Mediation may offer the following benefits when compared to traditional courtroom litigation: voluntary participation, informality, flexibility, speed, lower cost, choice of mediator, privacy, broad scope of remedies and solutions, and an opportunity for each party to the dispute to speak directly to the others.
The mediator strives to create an informal, comfortable setting for the parties to identify and explore the issues they would wish to negotiate a resolution to. The mediator does not judge the merits of each party’s interests, nor render any decision. Rather, they assist the parties in considering the strengths and weaknesses of each party’s case and work with them to discover mutually acceptable solutions.
If the parties are able to negotiate a resolution of the dispute, a written mediation settlement agreement is signed by all the parties, at which point the agreement becomes an enforceable contract. If no agreement is reached at the mediation, the statements and negotiations at the mediation are “without prejudice” and cannot be used in the litigation proceedings by any party without the permission of the others. Therefore, mediation provides an opportunity for a full and frank discussion among all the parties to a dispute in an informal comfortable setting without the rigid procedural structure of courtroom litigation.

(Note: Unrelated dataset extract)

ωB97M-V on a cluster": {"on_each_member's_sign": {"agree": 5, "disagree": 0}, "on_each_pair's_order": {"agree": 7, "disagree": 0, "too_close_to_tell": 3}}, "all methods": {"on_each_member's_sign": {"agree": 5, "disagree": 0}, "on_each_pair's_order": {"agree": 6, "disagree": 2, "too_close_to_tell": 2}}, "HSE06-D3(BJ) against r²SCAN+rVV10": {"on_each_member's_sign": {"agree": 5, "disagree": 0}, "on_each_pair's_order": {"agree": 7, "disagree": 0, "too_close_to_tell": 3}, "mean_difference": 0.148, "mean_absolute_difference_as_percent_of_the_mean_size": 11.1, "mean_absolute_difference_in_changes_between_members_as_percent_of_their_mean_size": 31.2}, "rev-vdW-DF2 against r²SCAN+rVV10": {"on_each_member's_sign": {"agree": 5, "disagree": 0}, "on_each_pair's_order": {"agree": 7, "disagree": 0, "too_close_to_tell": 3}, "mean_difference": -0.122, "mean_absolute_difference_as_percent_of_the_mean_size": 9.1, "mean_absolute_difference_in_changes_between_members_as_percent_of_their_mean_size": 23.2}, "RPBE against r²SCAN+rVV10": {"on_each_member's_sign": {"agree": 5, "disagree": 0}, "on_each_pair's_order": {"agree": 6, "disagree": 1, "too_close_to_tell": 3}, "mean_difference": 0.46, "mean_absolute_difference_as_percent_of_the_mean_size": 34.4, "mean_absolute_difference_in_changes_between_members_as_percent_of_their_mean_size": 122.3}, "ωB97M-V on a cluster against r²SCAN+rVV10": {"on_each_member's_sign": {"agree": 5, "disagree": 0}, "on_each_pair's_order": {"agree": 7, "disagree": 0, "too_close_to_tell": 3}, "mean_difference": 0.342, "mean_absolute_difference_as_percent_of_the_mean_size": 25.6, "mean_absolute_difference_in_changes_between_members_as_percent_of_their_mean_size": 71.4}, "CCSD(T) on a cluster against r²SCAN+rVV10": {"on_each_member's_sign": {"agree": 3, "disagree": 0}, "on_each_pair's_order": {"agree": 2, "disagree": 0, "too_close_to_tell": 1}, "mean_difference": 0.363, "mean_absolute_difference_as_percent_of_the_mean_size": 29.1, "mean_absolute_difference_in_changes_between_members_as_percent_of_their_mean_size": 32.5}}}, {"quantity": "the adsorption energy, in eV", "methods_and_checks": ["Plane-wave PAW DFT on slabs in VASP 6.6.1, with no zero-point terms. A learned potential proposed the structures, r²SCAN+rVV10 converged them, and any other method is a single point on those. Where 19 saddles from the same search were set against experiments, mostly for small molecules on silicon and metals, r²SCAN+rVV10's energy from the gas was off by 0.38 eV on average (76% of their mean size), and too low in 18. Against seven measured activation energies of eliminations from silanes, halodisilanes and germanes in the gas, r²SCAN+rVV10 with zero-point terms was off by 0.18 eV on average (8%), and missed our mark on the changes between like reactions (0.28 eV off, or about 100% of their mean size). On those molecules ωB97M-V (7%) and CCSD(T) (5%) met our marks. The highest step of one atom's removal didn't predict the measured activation energies of eight whole etches of Si and SiO₂, and missed our mark. Four of those, all by halogens or their atoms, had a stage for which no path to a stable product was found, and the other four were off by 1.0 eV on average (about 80%). These checks, and any counts of repeated searches, are from calculations in our DFT code, another code. The quickest 15 of 28 steps that were searched afresh in both codes had the same outcomes, and their r²SCAN+rVV10 barriers and other energies differed by a mean 0.012 eV (about 1%), and at most 0.04 eV. The other 13 are pending. RPBE has no dispersion term, so can put a state that dispersion binds, as it does a large adsorbed molecule, far too high. The methods' agreement is therefore also counted without it. A value “on a cluster” is a hybrid's on the slab, corrected to the named method on a cluster that is cut from it, and so isn't independent of that hybrid's."], "members": [{"member": "Si(110), with one H on each top Si atom; site 1; (*Si)(*SiH)SiCl₂; bond to *Si (a back bond)", "r²SCAN+rVV10": -0.25, "CCSD(T) on a cluster": -0.22, "HSE06-D3(BJ)": -0.26, "rev-vdW-DF2": -0.24, "RPBE": 0.03, "ωB97M-V on a cluster": -0.22}, {"member": "Si(110), with one H on each top Si atom; site 1; (*Si)(*SiH)SiCl₂; bond to *SiH (a chain bond)", "r²SCAN+rVV10": -0.2, "CCSD(T) on a cluster": -0.17, "HSE06-D3(BJ)": -0.22, "rev-vdW-DF2": -0.21, "RPBE": 0.02, "ωB97M-V on a cluster": -0.18}, {"member": "Si₀.₅Ge₀.₅(100)-(2×1), with one Cl on each dimer atom; site 4; (*Ge)₂SiCl₂; bond to *Ge (a back bond)", "note": "Its own record lists a doubt. Its layer is crowded, and the value includes that strain or its relief.", "r²SCAN+rVV10": -0.18, "HSE06-D3(BJ)": -0.18, "rev-vdW-DF2": -0.16, "RPBE": 0.08, "ωB97M-V on a cluster": -0.17}, {"member": "Si₀.₅Ge₀.₅(100)-(2×1), with one Cl on each dimer atom; site 5; (*Ge)(*Si)GeCl₂; bond to *Ge (a back bond)", "note": "Its own record lists a doubt. Its layer is crowded, and the value includes that strain or its relief.", "r²SCAN+rVV10": -0.18, "HSE06-D3(BJ)": -0.2, "rev-vdW-DF2": -0.18, "RPBE": 0.08, "ωB97M-V on a cluster": -0.18}, {"member": "amorphous SiO₂ with 4.1 OH per nm²; site 1; (*O)₂SiCl₂; bond to *O (a back bond)", "note": "Its own record lists a doubt.", "r²SCAN+rVV10": -0.4, "CCSD(T) on a cluster": -0.41, "HSE06-D3(BJ)": -0.44, "rev-vdW-DF2": -0.4, "RPBE": -0.01, "ωB97M-V on a cluster": -0.43}], "agreement": {"margin": 0.03, "all methods but CCSD(T) on a cluster and RPBE and ωB97M-V on a cluster": {"on_each_member's_sign": {"agree": 5, "disagree": 0}, "on_each_pair's_order": {"agree": 6, "disagree": 0, "too_close_to_tell": 4}}, "all methods": {"on_each_member's_sign": {"agree": 0, "disagree": 2, "too_close_to_tell": 3}, "on_each_pair's_order": {"agree": 5, "disagree": 0, "too_close_to_tell": 5}}, "HSE06-D3(BJ) against r²SCAN+rVV10": {"on_each_member's_sign": {"agree": 5, "disagree": 0}, "on_each_pair's_order": {"agree": 7, "disagree": 0, "too_close_to_tell": 3}, "mean_difference": -0.018, "mean_absolute_difference_as_percent_of_the_mean_size": 7.4, "mean_absolute_difference_in_changes_between_members_as_percent_of_their_mean_size": 17.6}, "rev-vdW-DF2 against r²SCAN+rVV10": {"on_each_member's_sign": {"agree": 5, "disagree": 0}, "on_each_pair's_order": {"agree": 6, "disagree": 0, "too_close_to_tell": 4}, "mean_difference": 0.004, "mean_absolute_difference_as_percent_of_the_mean_size": 3.3, "mean_absolute_difference_in_changes_between_members_as_percent_of_their_mean_size": 13.7}, "RPBE against r²SCAN+rVV10": {"on_each_member's_sign": {"agree": 0, "disagree": 2, "too_close_to_tell": 3}, "on_each_pair's_order": {"agree": 5, "disagree": 0, "too_close_to_tell": 5}, "mean_difference": 0.282, "mean_absolute_difference_as_percent_of_the_mean_size": 116.5, "mean_absolute_difference_in_changes_between_members_as_percent_of_their_mean_size": 70.6}, "ωB97M-V on a cluster against r²SCAN+rVV10": {"on_each_member's_sign": {"agree": 5, "disagree": 0}, "on_each_pair's_order": {"agree": 7, "disagree": 0, "too_close_to_tell": 3}, "mean_difference": 0.006, "mean_absolute_difference_as_percent_of_the_mean_size": 7.4, "mean_absolute_difference_in_changes_between_members_as_percent_of_their_mean_size": 27.5}, "CCSD(T) on a cluster against r²SCAN+rVV10": {"on_each_member's_sign": {"agree": 3, "disagree": 0}, "on_each_pair's_order": {"agree": 3, "disagree": 0}, "mean_difference": 0.0167, "mean_absolute_difference_as_percent_of_the_mean_size": 8.2, "mean_absolute_difference_in_changes_between_members_as_percent_of_their_mean_size": 20.0}}}, {"quantity": "the reaction energy, in eV", "methods_and_checks": ["Plane-wave PAW DFT on slabs in VASP 6.6.1, with no zero-point terms. A learned potential proposed the structures, r²SCAN+rVV10 converged them, and any other method is a single point on those. Where 19 saddles from the same search were set against experiments, mostly for small molecules on silicon and metals, r²SCAN+rVV10's energy from the gas was off by 0.38 eV on average (76% of their mean size), and too low in 18. Against seven measured activation energies of eliminations from silanes, halodisilanes and germanes in the gas, r²SCAN+rVV10 with zero-point terms was off by 0.18 eV on average (8%), and missed our mark on the changes between like reactions (0.28 eV off, or about 100% of their mean size). On those molecules ωB97M-V (7%) and CCSD(T) (5%) met our marks. The highest step of one atom's removal didn't predict the measured activation energies of eight whole etches of Si and SiO₂, and missed our mark. Four of those, all by halogens or their atoms, had a stage for which no path to a stable product was found, and the other four were off by 1.0 eV on average (about 80%). These checks, and any counts of repeated searches, are from calculations in our DFT code, another code. The quickest 15 of 28 steps that were searched afresh in both codes had the same outcomes, and their r²SCAN+rVV10 barriers and other energies differed by a mean 0.012 eV (about 1%), and at most 0.04 eV. The other 13 are pending. RPBE has no dispersion term, so can put a state that dispersion binds, as it does a large adsorbed molecule, far too high. The methods' agreement is therefore also counted without it. A value “on a cluster” is a hybrid's on the slab, corrected to the named method on a cluster that is cut from it, and so isn't independent of that hybrid's."], "members": [{"member": "Si(110), with one H on each top Si atom; site 1; (*Si)(*SiH)SiCl₂; bond to *Si (a back bond)", "r²SCAN+rVV10": -2.01, "CCSD(T) on a cluster": -1.94, "HSE06-D3(BJ)": -1.78, "rev-vdW-DF2": -1.85, "RPBE": -1.89, "ωB97M-V on a cluster": -2.01}, {"member": "Si(110), with one H on each top Si atom; site 1; (*Si)(*SiH)SiCl₂; bond to *SiH (a chain bond)", "r²SCAN+rVV10": 0.38, "CCSD(T) on a cluster": 0.5, "HSE06-D3(BJ)": 0.44, "rev-vdW-DF2": 0.42, "RPBE": 1.02, "ωB97M-V on a cluster": 0.41}, {"member": "Si₀.₅Ge₀.₅(100)-(2×1), with one Cl on each dimer atom; site 4; (*Ge)₂SiCl₂; bond to *Ge (a back bond)", "note": "Its own record lists a doubt. Its layer is crowded, and the value includes that strain or its relief. It's to the lowest product found. The path's own is +0.48 eV in r²SCAN+rVV10.", "r²SCAN+rVV10": -0.59, "HSE06-D3(BJ)": -0.45, "rev-vdW-DF2": -0.51, "RPBE": 0.15}, {"member": "Si₀.₅Ge₀.₅(100)-(2×1), with one Cl on each dimer atom; site 5; (*Ge)(*Si)GeCl₂; bond to *Ge (a back bond)", "note": "Its own record lists a doubt. Its layer is crowded, and the value includes that strain or its relief.", "r²SCAN+rVV10": -0.02, "HSE06-D3(BJ)": 0.11, "rev-vdW-DF2": 0.06, "RPBE": 0.77, "ωB97M-V on a cluster": 0.04}, {"member": "amorphous SiO₂ with 4.1 OH per nm²; site 1; (*O)₂SiCl₂; bond to *O (a back bond)", "note": "Its own record lists a doubt.", "r²SCAN+rVV10": -0.14, "CCSD(T) on a cluster": 0.0, "HSE06-D3(BJ)": -0.13, "rev-vdW-DF2": -0.18, "RPBE": -0.06, "ωB97M-V on a cluster": -0.07}], "agreement": {"margin": 0.03, "all methods but CCSD(T) on a cluster and RPBE and ωB97M-V on a cluster": {"on_each_member's_sign": {"agree": 4, "disagree": 0, "too_close_to_tell": 1}, "on_each_pair's_order": {"agree": 10, "disagree": 0}}, "all methods": {"on_each_member's_sign": {"agree": 2, "disagree": 1, "too_close_to_tell": 2}, "on_each_pair's_order": {"agree": 9, "disagree": 1}}, "HSE06-D3(BJ) against r²SCAN+rVV10": {"on_each_member's_sign": {"agree": 4, "disagree": 0, "too_close_to_tell": 1}, "on_each_pair's_order": {"agree": 10, "disagree": 0}, "mean_difference": 0.114, "mean_absolute_difference_as_percent_of_the_mean_size": 18.2, "mean_absolute_difference_in_changes_between_members_as_percent_of_their_mean_size": 9.7}, "rev-vdW-DF2 against r²SCAN+rVV10": {"on_each_member's_sign": {"agree": 4, "disagree": 0, "too_close_to_tell": 1}, "on_each_pair's_order": {"agree": 10, "disagree": 0}, "mean_difference": 0.064, "mean_absolute_difference_as_percent_of_the_mean_size": 12.7, "mean_absolute_difference_in_changes_between_members_as_percent_of_their_mean_size": 8.2}, "RPBE against r²SCAN+rVV10": {"on_each_member's_sign": {"agree": 3, "disagree": 1, "too_close_to_tell": 1}, "on_each_pair's_order": {"agree": 9, "disagree": 1}, "mean_difference": 0.474, "mean_absolute_difference_as_percent_of_the_mean_size": 75.5, "mean_absolute_difference_in_changes_between_members_as_percent_of_their_mean_size": 38.1}, "ωB97M-V on a cluster against r²SCAN+rVV10": {"on_each_member's_sign": {"agree": 3, "disagree": 0, "too_close_to_tell": 1}, "on_each_pair's_order": {"agree": 6, "disagree": 0}, "mean_difference": 0.04, "mean_absolute_difference_as_percent_of_the_mean_size": 6.3, "mean_absolute_difference_in_changes_between_members_as_percent_of_their_mean_size": 3.3}, "CCSD(T) on a cluster against r²SCAN+rVV10": {"on_each_member's_sign": {"agree": 2, "disagree": 0, "too_close_to_tell": 1}, "on_each_pair's_order": {"agree": 3, "disagree": 0}, "mean_difference": 0.11, "mean_absolute_difference_as_percent_of_the_mean_size": 13.0, "mean_absolute_difference_in_changes_between_members_as_percent_of_their_mean_size": 2.9}}}]}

Mediation can be desirable in an estate litigation situation because sometimes such disputes are not simply about property and legal documents, but may range towards past communication breakdowns, actions, and emotions of family members. Mediation can also provide flexible solutions and offer solutions for future conduct. It also offers privacy that can be of benefit where a family does not want to ‘air its dirty laundry’ through the public court system.
Sometimes the parties wish the mediator to have subject matter expertise to assist the parties in focusing on a particular estate planning or estate administration issue.
The mediator is usually able to offer flexibility in terms of booking an appointment and the length of the actual mediation proceeding. A lot can be accomplished in one day of mediation. Even if the parties are unable to resolve all issues at mediation, the process can assist the parties in narrowing the issues and identifying strengths and weaknesses in their case, and in the cases of the other disputants. Mediation has proven to be highly effective in resolving disputes by giving the parties greater control and personal involvement.